Your objective — The lines of the records that include "CPUs" should all be copied.
*** The input Section Begins ***
Computed properties of Mg7InSn2 (I4/mmm)

The starting structure is a calculated one from the Alexandria database (agm005870023).

How was it computed?
The geometry is from r2SCAN (our DFT code, 500 eV cutoff) under symmetry constraints. Values from PBEsol (our DFT code), the machine-learned potential PET-OMat-S and r2SCAN+D3(BJ) (our DFT code) follow a separate relaxation.

Computing times, on virtual CPUs of a shared Intel Xeon server
Method | k-points | One run
r2SCAN (our DFT code) | 7×7×7 | 2.1 min on 1 CPU
r2SCAN (VASP) | 7×7×7 | not given
PBEsol (our DFT code) | 7×7×7 | 1.8 min on 1 CPU
MS-B86bl (VASP) | 7×7×7 | not given
r2SCAN+D3(BJ) (our DFT code) | 7×7×7 | 77 s on 1 CPU
HSE06 (our DFT code) | 7×7×7 | 94 s on 12 CPUs
PET-OMat-S | n/a | under 1 s on 1 CPU
One run is the wall time to compute the 10-atom cell from scratch, at fixed geometry with those k-points, plus any analysis of its bands, orbitals and charges, which differs between methods.

The density of states is a broadened average over interpolated bands, and can be 20% or more from the value at the Fermi level itself.

Where are the atoms?
Tetragonal, I4/mmm (No. 139), with a = 4.815 Å, c = 21.011 Å
Mg 2a (0, 0, 0), 4d (0, 1/2, 1/4), 8g (0, 1/2, 0.0891)
In 2b (0, 0, 1/2)
Sn 4e (0, 0, 0.1699)

What is known of its stability?
At 0 K, PBEsol finds no imaginary vibration at the zone centre.

What does the calculation predict?
Property | r2SCAN | PBEsol | PET-OMat-S | r2SCAN+D3(BJ)
Formation energy (eV/atom) | −0.151 | −0.129 | −0.108 | −0.155
Volume per atom (Å³) | 24.36 | 24.19 | 24.93 | 23.83
Bulk modulus (GPa) | n/a | 42 | 40 | n/a
Density of states at E_F (states/eV per atom) | 0.19 | 0.25 | n/a | 0.19
Shear modulus (GPa) | n/a | 17 | 16 | n/a
Debye temperature from elasticity (K) | n/a | 250 | 246 | n/a
Highest phonon at Γ (cm⁻¹) | n/a | 259 | 247 | n/a

It has no band gap in r2SCAN. It has none in HSE06 either.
*** The input Section Ends ***
Answer for this exercise —
Computing times, on virtual CPUs of a shared Intel Xeon server
HSE06 (our DFT code) | 7×7×7 | 94 s on 12 CPUs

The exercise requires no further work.